On Thu, 20 Mar 2025, Dimitrios Apostolou wrote:
> Rationale:
>
> When restoring a backup in an emergency situation, it's fine to run
> pg_restore as superuser and get an exact replica of the dumped db.
> AFAICT pg_restore (without --data-only) is optimised for such case.
>
> But pg_dump/restore can be used as a generic data-copying utility, and in
> those cases it makes often sense to get rid of the churn and create a clean
> database by running the SQL schema definition from version control, and then
> copy the data for only the tables created.
>
> For this case, I choose to run pg_restore --data-only, and run it as the user
> who owns the database (dbowner), not as a superuser, in order to avoid
> changes being introduced under the radar.
Another important reason I use --data-only: tablespaces. The new host has
different storage configuration and tablespaces and the schema has been
updated to reflect those. Therefore I must create the database using the
updated schema definitions on the new host.
>
> Things that made my life hard:
>
> * plenty of permission denials for both ALTER OWNER or SET SESSION
> AUTHORIZATION (depending on command line switches). Both of these
> require superuser privilege, but in my case this is not really needed.

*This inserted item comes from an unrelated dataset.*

Computed values

crystal, space group, case, theory, remark, core-level In 3d binding-energy shift (relative to the same site in the perfect crystal) [eV], core-level In 3d binding-energy shift (relative to the mean over In's sites in the perfect crystal) [eV], initial-state part of the In 3d shift (relative to the same site in the perfect crystal) [eV], final-state (screening) part of the In 3d shift (relative to the same site in the perfect crystal) [eV]
InGaZnO4, P2/m, "Re on Ga's site, Ga and Zn ordered in rows, charge +4, atom: In with 6 O at 2.12 to 2.53 Å, 3.8 Å from the defect", r²SCAN ΔSCF, "such values missed their lab check, which had only other elements", 1.26, 1.24, 1.32, -0.06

> Dbowner has CREATEROLE and is the one who creates all the roles (WITH
> SET TRUE), and their private schemata in the specific database. Things
> would work if pg_restore did "SET ROLE" instead of "SET SESSION
> AUTHORIZATION" to switch user. Is this a straightforward change or there
> are issues I don't see?
>
> * After each failed attempt, I need to issue a TRUNCATE table1,table2,...
> before I try again. I wrote my own function for that. It would help if
> pg_restore would optionally truncate before COPY. I believe it would
> require superuser privilege for it, that could achieve using the
> --superuser=username option used today for disabling the triggers.
>
> Performance issues: (important as my db size is >5TB)
>
> * WAL writes: I didn't manage to avoid writing to the WAL, despite having
> setting wal_level=minimal. I even wrote my own function to ALTER all
> tables to UNLOGGED, but failed with "could not change table T to
> unlogged because it references logged table". I'm out of ideas on this
> one.
>
> * Indices: Could pg_restore have a switch to DROP indices before each
> COPY, and re-CREATE them after, exactly as they were? This would speed
> up the process quite a bit.
>
>
> Any feedback for improving my process? Should I put these ideas somewhere as
> ideas for improvement on pg_restore?
>
> Thank you in advance,
> Dimitris
>
>